I imagine this would be a fairly common use case. We're I'm currently
working we have the following workflow:
Have a single jar with all the code that the groovy scripts will
need;
The groovy scripts will use that code with minimal boilerplate around
it, so
all the (non-NiFi) related code is in the jar. This makes it very
easy to
test the logic in the jar. We added some extra code to ensure the
functions
that the groovy scripts will call are "NiFi compatible" (right now
it's just
.getBytes(StandardCharsets.UTF_8)) We don't use Matt framework
because we
need incoming flowFile to have attributes, and I couldn't figure out
how to
do it :)
NiFi has a flow to fetch new master updates on the repo and compile
the
(fat) jar as a result. However we would need to restart the
ExecuteScript
processors by hand and... no/no? :) A script would help greatly here
(if
nobody has one, I will dig into the API to see what's possible. I
might just
parse the whole xml file if there's no way to do so via the API;
* I’m not sure how other users bundle their dependencies, but
shadow Jars
would be fine for this use case, and Matt has referenced using them
in his
script-tester article [2].
* Yes, while there are small idiosyncrasies with each language
flavor, the
NiFi-related domain is fairly consistent. In this case, iterating
over a
number of flowfiles for processing in a single Groovy script is fine.

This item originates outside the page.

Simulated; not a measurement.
{"formula": "KPbCo2Br8", "space_group": "R-3", "property": "relaxed structure and formation energy", "method": {"name": "r²SCAN+U+rVV10 (U = 2.3 eV on Co)", "program": "dft", "known_error": "On oxides and halides with a U in our tests, it missed measured formation enthalpies by 0.03 eV per atom and volumes by 2% on average. Its competing phases and elements may have used any of our builds. Put on one zero, their energies agreed within 0.13 meV per atom in nine of ten, but about one magnetic run in fifty ended in another state."}, "notes": ["A learned potential took the relaxation's first steps, and DFT finished it. No distortion of lower symmetry was looked for, except any that an order of spins or orbitals brings, so the crystal may be unstable against one.", "The values with spin–orbit coupling rest on a further run, with no atom moved and the spins started along c. All the others leave it out. In our tests on four compounds of Pb, formation energies lay 0.12 eV per atom below measured enthalpies on average without the coupling, and 0.03 below with it.", "The hull is built from a list of measured and predicted phases of these elements, in the same method. Most of those were relaxed by a learned potential and then loosely by DFT, which in a few left the potential's cell as it was.", "The energies of the metals with a U, and of O₂, F₂ and Cl₂, each have a shift that is fitted to measured formation enthalpies.", "The states at the Fermi level are averaged over about 0.1 eV.", "A label such as Br1 counts that element's sites, in the structure's order.", "The formation energy is relative to bcc K, fcc Pb, Co's fitted energy and solid Br₂.", "Our list of phases has no other structure of this formula, so none was compared.", "r²SCAN+U+rVV10 can choose the wrong magnetic order, or give one to a crystal that really has none."], "caution": "Some of these results are doubtful; see the notes after them.", "structure": {"cell": {"a": 6.757, "c": 28.452}, "sites": [["K", "3a", 0, 0, 0], ["Pb", "3b", 0, 0, 0.5], ["Co", "6c", 0, 0, 0.2523], ["Br", "6c", 0, 0, 0.3348], ["Br", "18f", 0.0199, 0.3654, 0.559]], "relaxed_in": "r²SCAN+U+rVV10 (U = 2.3 eV on Co)", "before_relaxation": {"source": "a calculated one from the Alexandria database", "space_group": "R-3", "cell": {"a": 6.931, "c": 29.858}, "sites": [["K", "3a", 0, 0, 0], ["Pb", "3b", 0, 0, 0.5], ["Co", "6c", 0, 0, 0.2525], ["Br", "6c", 0, 0, 0.33], ["Br", "18f", 0.0029, 0.3587, 0.5605]]}}, "values": {"formation_energy_eV_per_atom": -0.839, "energy_above_hull_meV_per_atom": 110, "band_gap_eV": 0.0, "states_at_fermi_level_per_eV_per_atom": 0.61, "unenhanced_sommerfeld_coefficient_mJ_per_K2_per_mol_of_atoms": 1.45, "density_g_per_cm3": 4.44, "volume_Å3_per_atom": 31.25, "magnetic_order": "antiferromagnetic", "kind_of_order_is_decided_in_this_method": false, "net_moment_μB_per_formula_unit": 0.0, "formation_energy_with_spin_orbit_eV_per_atom": -0.816, "band_gap_with_spin_orbit_eV": 0.0, "states_at_fermi_level_with_spin_orbit_per_eV_per_atom": 0.64, "dimensions_of_bonding": 3, "is_polar": false, "nearest_neighbours_Å": {"Co–Br": 2.35, "Pb–Br": 2.93, "K–Br": 3.7}, "neighbours": {"K": "12 Br (6 at 3.70 and 6 at 3.90 Å) [KBr₁₂ cuboctahedron]", "Pb": "6 Br at 2.93 Å [PbBr₆ octahedron]", "Co": "4 Br (1 at 2.35 and 3 at 2.41 Å) [CoBr₄ tetrahedron]", "Br1": "1 Co at 2.35 Å and 3 K at 3.90 Å", "Br2": "1 Co at 2.41 Å, 1 Pb at 2.93 Å (Co–Br–Pb 119°) and 1 K at 3.70 Å"}, "lowest_mixture_of_other_formulas": [{"formula": "CoBr2", "space_group": "P-3m1", "share_of_atoms": 0.5, "formation_energy_eV_per_atom": -0.679, "structure_is_from": "the Materials Project"}, {"formula": "KPb2Br5", "space_group": "P2_1/c", "share_of_atoms": 0.333, "formation_energy_eV_per_atom": -1.308, "structure_is_from": "the Materials Project"}, {"formula": "KBr3", "space_group": "Pnma", "share_of_atoms": 0.167, "formation_energy_eV_per_atom": -1.036, "structure_is_by_analogy": true}], "energy_above_that_mixture_meV_per_atom": 110}, "notes_on_the_results": {"notes": ["Through its 6 Br, Pb shares corners with 6 Co. Through its 4 Br, Co shares corners with 3 Pb. That count leaves out K.", "The magnetic order is undecided, since the lowest states are too close to rank with confidence.", "In its magnetic order, a distortion strains the crystal by up to 0.3% and shifts atoms by up to 0.02 Å, which is averaged out in the structure that is given.", "Occupations of the d shells' natural orbitals, out of 1 for each spin, with U = 2.3 eV on Co: Co, majority 1.00 × 3, 0.99 × 2 and minority 0.98, 0.96, 0.15, 0.12 × 2.", "The electrons with a U may settle in several states, and this is the lowest that a search found in this cell.", "Any gap is under 0.05 eV. Its Fermi level lies about 0.1 eV below a gap of about 2.6 eV, with 2 holes between them for every 24 atoms.", "The crystal comes out as a metal with its U, which suits insulators: a U favours moments, and an order of charges or orbitals that would open a gap can be missed."]}, "run_times": {"relaxation_and_ground_state": ["The learned potential PET-OMat, first guess at the structure, which DFT may not use (12 atoms): 10 s on 4 vCPUs (Intel Xeon).", "r²SCAN+U+rVV10 single point, 4 runs (12 atoms, spin-polarised): from 10 s (25 k-points) to 17 s (49 k-points, light settings) on 4 vCPUs (Intel Xeon), summing to 55 s.", "r²SCAN+U+rVV10 single point, 16 runs (spin-polarised, light settings): from 6 s (12 atoms, 81 k-points) to 49 s (24 atoms, 64 k-points) on 16 vCPUs (Intel Xeon), summing to 4.6 min.", "r²SCAN+U+rVV10 search for the lowest filling of the orbitals (12 atoms, 16 k-points, spin-polarised, light settings): 3.1 min on 4 vCPUs (Intel Xeon).", "r²SCAN+U+rVV10 search for the lowest filling of the orbitals (24 atoms, 6 k-points, spin-polarised, light settings): 20 s on 16 vCPUs (Intel Xeon).", "r²SCAN+U+rVV10 relaxation, 5 runs (spin-polarised): from 15 s (12 atoms, 256 k-points, 2 steps) to 2.2 min (24 atoms, 128 k-points, 4 steps) on 16 vCPUs, summing to 6.7 min.", "r²SCAN+U+rVV10 single point (12 atoms, 81 k-points, light settings): 26 s on 4 vCPUs (Intel Xeon).", "r²SCAN+U+rVV10 single point with band energies (24 atoms, 128 k-points, bands at 199 k-points, spin-polarised): 1.7 min on 16 vCPUs (Intel Xeon).", "r²SCAN+U+rVV10 single point with density of states (24 atoms, 40 k-points, 320-point k-mesh for the density of states, spin-polarised): 2.3 min on 16 vCPUs (Intel Xeon).", "r²SCAN+U+rVV10+SOC single point with density of states (24 atoms, 40 k-points, 320-point k-mesh for the density of states): 48 min on 16 vCPUs (Intel Xeon).", "Together these used 17 vCPU-hours."]}}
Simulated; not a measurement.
{"formula": "GeTaF7", "space_group": "P2_1", "property": "relaxed structure and formation energy", "method": {"name": "r²SCAN+rVV10", "program": "dft", "known_error": "On layered crystals in our tests, it missed measured formation enthalpies by 0.08 eV per atom and volumes by 1.9% on average; but in 131 F-rich crystals, r²SCAN+rVV10, mostly without a U, made every volume smaller than the measured one, by 6% on average. Its competing phases and elements may have used any of our builds. Put on one zero, their energies agreed within 0.13 meV per atom in nine of ten, but about one magnetic run in fifty ended in another state."}, "notes": ["A learned potential took the relaxation's first steps, and DFT finished it. No distortion of lower symmetry was looked for, except any that an order of spins or orbitals brings, so the crystal may be unstable against one.", "The values with spin–orbit coupling rest on a further run, with no atom moved. All the others leave it out.", "The hull is built from a list of measured and predicted phases of these elements, in the same method. Most of those were relaxed by a learned potential and then loosely by DFT, which in a few left the potential's cell as it was.", "In our tests the cohesive energies of 22 transition metals missed by 0.4 eV per atom on average, and a compound carries its elements' errors in proportion.", "A label such as F1 counts that element's sites, in the structure's order.", "The gap of a halide in r²SCAN+rVV10 is typically 25 to 35% too narrow, by our tests."], "caution": "Some of these results are doubtful; see the notes after them.", "structure": {"cell": {"a": 4.871, "b": 7.359, "c": 6.556, "beta": 93.13}, "sites": [["Ge", "2a", 0.0981, 0, 0.1735], ["Ta", "2a", 0.4568, 0.4606, 0.2991], ["F", "2a", 0.1553, 0.4478, 0.4634], ["F", "2a", 0.1969, 0.6088, 0.137], ["F", "2a", 0.2188, 0.2554, 0.1529], ["F", "2a", 0.306, 0.7593, 0.6815], ["F", "2a", 0.3282, 0.1691, 0.6996], ["F", "2a", 0.3783, 0.9759, 0.403], ["F", "2a", 0.3959, 0.9479, -0.0052]], "relaxed_in": "r²SCAN+rVV10", "before_relaxation": {"source": "a guess, made by putting other elements into another crystal's structure, and relaxing or resizing it with learned potentials", "space_group": "P2_1", "cell": {"a": 5.049, "b": 7.542, "c": 6.567, "beta": 92.58}, "sites": [["Ge", "2a", 0.1227, 0, 0.1752], ["Ta", "2a", 0.4514, 0.4549, 0.2951], ["F", "2a", 0.1737, 0.4321, 0.4725], ["F", "2a", 0.1858, 0.5911, 0.1423], ["F", "2a", 0.2283, 0.2478, 0.1531], ["F", "2a", 0.3088, 0.7643, 0.6859], ["F", "2a", 0.3522, 0.163, 0.7132], ["F", "2a", 0.3734, 0.9818, 0.4101], ["F", "2a", 0.4147, 0.9436, 0.0039]]}}, "values": {"formation_energy_eV_per_atom": -3.066, "energy_above_hull_meV_per_atom": 0, "cohesive_energy_eV_per_atom": 5.13, "band_gap_eV": 4.76, "gap_is_direct": false, "least_direct_gap_eV": 4.86, "density_g_per_cm3": 5.47, "volume_Å3_per_atom": 13.04, "magnetic_order": "none", "formation_energy_with_spin_orbit_eV_per_atom": -3.063, "band_gap_with_spin_orbit_eV": 4.67, "least_direct_gap_with_spin_orbit_eV": 4.79, "dimensions_of_bonding": 2, "is_polar": true, "nearest_neighbours_Å": {"Ta–F": 1.86, "Ge–F": 1.95}, "neighbours": {"Ge": "4 F (1 at 1.95, 2 at 1.98 and 1 at 2.56 Å) [GeF₃ trigonal pyramid; 1 more F at 2.77 Å]", "Ta": "7 F at 1.86 to 2.10 Å", "F1, F4 and F5": "1 Ta at 1.86 to 1.88 Å", "F2": "1 Ta at 1.94 Å and 1 Ge at 2.56 Å (Ta–F–Ge 126°)", "F3, F6 and F7": "1 Ge at 1.95 to 1.98 Å and 1 Ta at 2.07 to 2.10 Å (Ge–F–Ta 144 to 159°)"}, "shortest_distances_of_other_pairs_Å": {"Ge–Ta": 3.88}, "lowest_mixture_of_other_formulas": [{"formula": "TaF5", "space_group": "C2/m", "share_of_atoms": 0.667, "formation_energy_eV_per_atom": -3.488, "structure_is_from": "the Materials Project"}, {"formula": "Ge3F8", "space_group": "P2_1/c", "share_of_atoms": 0.306, "formation_energy_eV_per_atom": -2.425, "structure_is_from": "the Materials Project"}, {"formula": "Ge", "share_of_atoms": 0.028}], "energy_above_that_mixture_meV_per_atom": 0}, "notes_on_the_results": {"notes": ["In a separate calculation of its elastic constants at 0 K, a strain lowered the structure's energy, so it came out mechanically unstable. These values are for it undistorted.", "Through its 4 F, Ge shares corners with 4 Ta. Through its 7 F, Ta shares corners with 4 Ge.", "The strongest bonds, judged by their lengths, form layers, and the shortest contact between those is Ge–F at 2.56 Å.", "The formation energy is relative to diamond Ge, bcc Ta and F₂ molecules.", "Another structure of this formula, one built by analogy with a form of PbTaF₇, in space group P2_1/m, lies 5 meV per atom above the crystal, which counts as a tie, and has nearly the same volume.", "No moments survive from a start with parallel spins.", "The band gap is indirect, from a point near k = (0.05, 0.14, −0.42) to a point near k = (0.46, 0, −0.39). The least direct gap lies at a point near k = (0.18, 0.09, −0.34). Here k is in the reciprocal axes of the conventional cell."]}, "run_times": {"relaxation_and_ground_state": ["The learned potential PET-MAD, first guess at the structure, which DFT may not use (18 atoms): 13 s on 4 vCPUs (AMD EPYC).", "r²SCAN+rVV10 single point (18 atoms, 45 k-points, spin-polarised): 10 s on 16 vCPUs (AMD EPYC).", "r²SCAN+rVV10 single point (18 atoms, 24 k-points): 11 s on 4 vCPUs (AMD EPYC).", "r²SCAN+rVV10 relaxation, 2 runs (18 atoms): 17 s (180 k-points, 2 steps) and 20 s (45 k-points, 9 steps) on 16 vCPUs (AMD EPYC).", "r²SCAN+rVV10 single point with band energies, 2 runs (18 atoms, 45 k-points): 9 s (bands at 47 k-points) and 18 s (bands at 110 k-points) on 16 vCPUs (AMD EPYC).", "r²SCAN+rVV10 single point with band energies (18 atoms, 45 k-points, bands at 15 k-points): 22 s on 4 vCPUs (AMD EPYC).", "r²SCAN+rVV10+SOC single point with band energies (18 atoms, 24 k-points, bands at 16 k-points): 18 s on 16 vCPUs (AMD EPYC).", "Together these used 28 vCPU-minutes."]}}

Session.get(int) [3] is delegated to ProcessSession and returns
List<FlowFile>, so you can use any of the Groovy collections methods
over
it.
So what happens in this case
def n = 0
session.get(N).each{ flowFile ->
if(n ==0) {
//do something
} else {
throw Exception
}
session.transfer(flowFile, REL_SUCCESS)
n += 1
}
Will the first flowFile be successfully transferred or will a
rollback
happen? (Note: I usually wrap the logic in try/catch and then, based
on the
result, transfer the file to REL_SUCCESS/REL_FAILURE
Thanks again,
Giovanni
Hopefully this helps you and if Matt or anyone else sees a mistake,
they
correct it and add their thoughts. Thanks.
[1]
https://nifi.apache.org/docs/nifi-docs/html/developer-guide.html#onscheduled
[2]
https://funnifi.blogspot.com/2016/06/testing-executescript-processor-scripts.html
<https://funnifi.blogspot.com/2016/06/testing-executescript-processor-scripts.html>
[3]
https://github.com/apache/nifi/blob/master/nifi-nar-bundles/nifi-framework-bundle/nifi-framework/nifi-framework-core/src/main/java/org/apache/nifi/controller/repository/StandardProcessSession.java#L1520
<https://github.com/apache/nifi/blob/master/nifi-nar-bundles/nifi-framework-bundle/nifi-framework/nifi-framework-core/src/main/java/org/apache/nifi/controller/repository/StandardProcessSession.java#L1520>
Andy LoPresto
[email protected]
[email protected]
PGP Fingerprint: 70EC B3E5 98A6 5A3F D3C4 BACE 3C6E F65B 2F7D EF69
On Oct 3, 2017, at 1:09 PM, Giovanni Lanzani
<[email protected]> wrote:
I apologize if this is specified elsewhere, but I couldn't find it.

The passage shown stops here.